**Assigned task:** Retype verbatim the lines of the listing, from the very first through the line with "DFT results".

**Entries shown:**
_____

Calculated properties

TiTaSiGe in Pmmm, -1% biaxial strain in the (001) plane / rev-vdW-DF2 / volume 15.8 Å³/atom
CuInS2 in P3m1 / PET-MAD-S 1.6+D3(BJ) (machine-learned potential) / volume 20.9 Å³/atom; vs experimental value: CuInS2 (I-42d): volume 21.20 Å³/atom (diffraction)
Ba3HfZr2O9 in Cmmm / DFT (r2SCAN) / volume 14.7 Å³/atom
TaNbRu5Pt in Pmm2, -1% biaxial strain in the (001) plane / MACE-MPA-0 (machine-learned potential) / volume 15.0 Å³/atom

DFT results

InGaSe2 (R3m) was studied in SevenNet-0+D3(BJ) (machine-learned potential), where its G_VRH equals 13.98 GPa, its Young's modulus (Voigt–Reuss–Hill average) equals 36.45 GPa, its elastic stiffness constant C11 equals 69.31 GPa, its elastic stiffness constant C12 equals 29.24 GPa, its elastic stiffness constant C13 equals 12.32 GPa and its elastic stiffness constant C33 equals 44.26 GPa.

_____

**Written response:**
Calculated properties

TiTaSiGe in Pmmm, -1% biaxial strain in the (001) plane / rev-vdW-DF2 / volume 15.8 Å³/atom
CuInS2 in P3m1 / PET-MAD-S 1.6+D3(BJ) (machine-learned potential) / volume 20.9 Å³/atom; vs experimental value: CuInS2 (I-42d): volume 21.20 Å³/atom (diffraction)
Ba3HfZr2O9 in Cmmm / DFT (r2SCAN) / volume 14.7 Å³/atom
TaNbRu5Pt in Pmm2, -1% biaxial strain in the (001) plane / MACE-MPA-0 (machine-learned potential) / volume 15.0 Å³/atom

DFT results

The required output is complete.